Abandonment of Afghanistan is ‘tragic, dangerous, unnecessary, not in their interests and not in ours,’ says Tony Blair.
LONDON (AA) – Former British Prime Minister Tony Blair criticized the “imbecilic” US decision to withdraw from Afghanistan as “tragic, dangerous, unnecessary.”
He made the comments in an article published on the website of his Institute for Global Change think tank on Saturday.
Blair, who was prime minister during the invasion of Afghanistan in 2001 and Iraq in 2003, said the UK risks being relegated to “the second division of global powers.”
“We didn’t need to do it. We chose to do it. We did it in obedience to an imbecilic political slogan about ending ‘the forever wars’,” he wrote.
“The abandonment of Afghanistan and its people is tragic, dangerous, unnecessary, not in their interests and not in ours.”
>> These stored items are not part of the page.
Simulation summary

Rh4SrSi3 [P4/mmm, No. 123], neutral native Sr interstitial (Sr_i), supercell size: 32 atoms by r²SCAN → density of states within about 0.4 eV of the Fermi level 0.395 states/eV per atom
Hf2ZrS4Te2 [P-3m1], neutral Te vacancy, 36-atom cell, from the pure elements by r2SCAN+D3(BJ) → formation energy 3.14 eV
In4GaAsSb4 [R3m], neutral As-on-In antisite (site 1 of 4), 30-atom cell, from the pure elements by LDA (remark: doubtful: it includes the strain energy of another functional's geometry) → formation energy 1.35 eV
YScO3 (yttrium scandate) [R-3, No. 148], (10-11) surface plane, film thickness 9.1 Å by PBEsol → theoretical band gap 3.11 eV [experimental value: YScO3 (amorphous): band gap 6.0 eV (film)]
Au2Nb3 [I4/mmm, No. 139], Sn substituting for Au (Sn_Au), 1 out of 10 by PBEsol → substitution energy 0.28 eV
GaPd2Y2(101) [P4/mbm, No. 127], film thickness 11.5 Å by HISS → theoretical band gap 0.00 eV
Al3Pt2La [P6/mmm, No. 191], neutral Pt vacancy defect (v_Pt), supercell size: 36 atoms by r2SCAN+SOC → density of states within about 0.4 eV of the Fermi level 0.489 states/eV per atom
1T-vanadium disulfide [P-3m1, No. 164] by HISS → largest spin moment on one atom 1.204 μB
Sn4RhLa2(010) [Amm2, No. 38], film thickness 11.5 Å by vdW-DF3-opt1 (remark: doubtful: it includes the strain energy of another functional's geometry) → surface energy 1.21 J/m²
SrPdCuAsSb [Cmme], Ge substituting for As, 1 in 6 by r²SCAN (remark: doubtful: it includes the strain energy of another functional's geometry) → substitution energy 0.38 eV
LiAg3Hg2Si2Se8 [P1] by PBEsol (remark: doubtful: the gap is so narrow that the bands may be inverted) → mean electron effective mass 0.08 electron masses
Zn4SiGeO8 [I-4, No. 82] by HSE06 → theoretical band gap 4.25 eV
MnP-type platinum monogermanide(110), film thickness 7.8 Å by r2SCAN+SOC → work function 4.81 eV
Ag4Sr [I4/mmm, No. 139] by PET-OMAD-S (machine-learned potential) → formation energy -0.10 eV per atom
InZnIr4Sc8 [C2/m, No. 12] by PET-OMat-S (machine-learned potential) → shear modulus (Hill average) 33.82 GPa, Young's modulus (Hill average) 91.76 GPa, highest zone-centre vibration of the computed cell 283.0 cm⁻¹, energy of mixing from Sc4Ir2In and Sc4Ir2Zn in the R-3m structure 5.906 meV/atom, Poisson's ratio (Hill average) 0.356, longitudinal speed of sound in a polycrystal 4.396 km/s
Pd5AuCu2 [I4/mmm], Pt substituting for Cu, 1 in 8 by PBEsol → density of states within about 0.4 eV of the Fermi level 0.991 states/eV per atom
In4N2PSb [Amm2, No. 38] by MVS → density of states within about 0.4 eV of the Fermi level 0.131 states/eV per atom
In2Pd(111) [Fm-3m, No. 225], film thickness 7.3 Å by r²SCAN → surface energy 0.82 J/m²
PdRhFe2 [P4/mmm, No. 123], neutral Pd vacancy defect (v_Pd), supercell size: 32 atoms by PBEsol+DMFT → largest lasting moment of a d shell in the paramagnet 2.771 μB, largest instantaneous moment of a d shell 2.940 μB
Al8IrAgCo6 [Pm-3m, No. 221] by PBEsol → density 7.415 g/cm³, mean distance to the nearest neighbour 2.496 Å, lattice constant a 5.796 Å, mean distance from Ag to its 8 nearest neighbours 2.537 Å, mean distance from Ir to its 8 nearest neighbours 2.483 Å
Pd3NiCu2 [P4/mmm], (110) surface, 8.3 Å film by PBEsol → work function 5.09 eV
KLi2SbSe4 [I-42m], (100) surface, 7.0 Å film by mBEEF → ionization potential 6.23 eV
Y2ZnIn [P4/mmm], (110) surface, 7.6 Å film by HSE06 → theoretical band gap 0.00 eV
ScSH [P-6m2], (11-20) surface, 8.7 Å film by r2SCAN+D3(BJ)-ATM → ionization potential 5.38 eV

In a not-so-subtle swipe at US President Joe Biden, Blair said: “Russia, China and Iran will see and take advantage. Anyone given commitments by Western Leaders will understandably regard them as unstable currency.
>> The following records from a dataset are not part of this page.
[r²SCAN+rVV10] Rb2CeSc2S6 in C2/m: average QTAIM charge of Rb = 0.82 e, average QTAIM charge of Ce = 1.96 e, average QTAIM charge of Sc = 1.88 e, average QTAIM charge of S = -1.23 e
[r²SCAN+U] alluaudite-type AgCo3(HPO4)2(PO4): average QTAIM charge of Ag = 0.72 e, average QTAIM charge of Co = 1.49 e, average QTAIM charge of H = 0.67 e, average QTAIM charge of P = 3.87 e, average QTAIM charge of O = -1.51 e
[r2SCAN] Ce2Ni3CuSi4 in P-4m2: average QTAIM charge of Ce = 1.53 e, average QTAIM charge of Ni = -0.75 e, average QTAIM charge of Cu = -0.36 e, average QTAIM charge of Si = -0.11 e
[r2SCAN] LaHS in P6_3/mmc: average QTAIM charge of La = 1.89 e, average QTAIM charge of H = -0.60 e, average QTAIM charge of S = -1.29 e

Calculated properties

formula & space group & case & functional & remark & substitution energy [eV] \\
\hline
CsCaCl$_3$ & #65 & substitutional lutetium on the calcium site ($\mathrm{Lu_{Ca}}$), -1.5% biaxial strain in the (110) plane (indexed on the ordered cell), 1 in 6 & PET-OMat-S (machine-learned potential) & - & 1.15 \\
Hf$_2$TiC$_3$ & #139 & substitutional boron on the carbon site ($\mathrm{B_{C}}$) (next to 5 Hf and 1 Ti), 1 out of 15 & r2SCAN+D3(BJ) & - & 1.47 \\
tetragonal Mn$_2$As & #129 & substitutional germanium on the arsenic site ($\mathrm{Ge_{As}}$), 1 out of 8 & DFT (PBE) & - & 0.28 \\
HfSiTe & #129 & substitutional selenium on the tellurium site ($\mathrm{Se_{Te}}$), 1 out of 8 & r2SCAN+D3(BJ) & - & -0.89 \\
CaMg$_3$H$_8$ & #71 & substitutional gallium on the magnesium site ($\mathrm{Ga_{Mg}}$) (site 1 of 2), 1 out of 6 & SevenNet-0 (machine-learned potential) & - & 1.47 \\
Li$_2$ZnSnSe$_4$ & #82 & substitutional iron on the zinc site ($\mathrm{Fe_{Zn}}$), 1 out of 4 & MACE-MPA-0 (machine-learned potential) & - & 1.39 \\
ScAlIn2N4 & P2/m & Cd substituting for In (site 2 of 2), under -1% of biaxial strain in the (001) plane (on the ordered crystal's own axes), 1 in 8 & r2SCAN meta-GGA & - & 2.02 \\
ordered Ge$_{0.75}$Si$_{0.25}$ & #31 & substitutional boron on the silicon site ($\mathrm{B_{Si}}$), 1 out of 8 & PET-OMAD-S (machine-learned potential) & - & 0.57 \\
Pd$_2$Si & #157 & substitutional zinc on the silicon site ($\mathrm{Zn_{Si}}$) (site 2 of 2), 1 out of 9 & r2SCAN+rVV10 & doubtful: it includes the strain energy of another functional's geometry & 1.28 \\
CuMnSb & #119 & substitutional cadmium on the antimony site ($\mathrm{Cd_{Sb}}$), 1 out of 8 & DFT (PBEsol) & - & 0.82 \\
Al$_4$PAsSb$_2$ & #160 & substitutional germanium on the phosphorus site ($\mathrm{Ge_{P}}$), 1 out of 4 & DFT (PBE) & - & 1.40 \\
ordered Ge$_{0.5}$Si$_{4.5}$C & #6 & substitutional phosphorus on the silicon site ($\mathrm{P_{Si}}$) (site 3 of 9), 1 out of 18 & DFT-LDA & doubtful: it includes the strain energy of another functional's geometry & 0.85 \\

“We did it because our politics seemed to demand it. And that’s the worry of our allies and the source of rejoicing in those who wish us ill. They think Western politics is broken.”
He added that “the deep politicization of foreign policy and security issues” was weakening American power.
Blair then turned his attention to Britain, Brexit, and its alliances – or lack thereof.
“And for Britain, out of Europe and suffering the end of the Afghanistan mission by our greatest ally with little or no consultation, we have serious reflection to do,” he wrote.
“We don’t see it yet. But we are at risk of relegation to the second division of global powers. Maybe we don’t mind. But we should at least take the decision deliberatively.”
He added: “If the West wants to shape the 21st Century it will take commitment. Through thick and thin. When it’s rough as well as easy. Making sure allies have confidence and opponents caution.
“It will require parts of the right in politics to understand that isolation in an interconnected world is self-defeating; and parts of the left to accept that intervention can sometimes be necessary to uphold our values.”
As for the future, Blair said the West must evacuate and give sanctuary to Afghans who helped Western forces.
He said there must be “no repetition of arbitrary deadlines” and that it was a “moral obligation to keep at it” until everyone who needs evacuating is evacuated, adding: “And we should do so not grudgingly but out of a deep sense of humanity and responsibility.”
He then called on the West to find a way to exert “maximum pressure” on the Taliban, saying that while the West had given up much of its leverage, it still retained some.
“The Taliban will face very difficult decisions and likely divide deeply over them. The country, its finances and its public sector workforce are significantly dependent on aid notably from the USA, Japan, the UK and others,” Blair said.
“The average age of the population is 18. A majority of Afghans have known freedom and not known the Taliban regime. They will not all conform quietly.”
He said Prime Minister Boris Johnson must use the UK’s position as the current chair of the G7 to coordinate its members’ response to Afghanistan.
“We need to draw up a list of incentives, sanctions, actions we can take including to protect the civilian population so the Taliban understand their actions will have consequences,” Blair wrote.
“This is urgent. The disarray of the past weeks needs to be replaced by something resembling coherence, and with a plan that is credible and realistic.”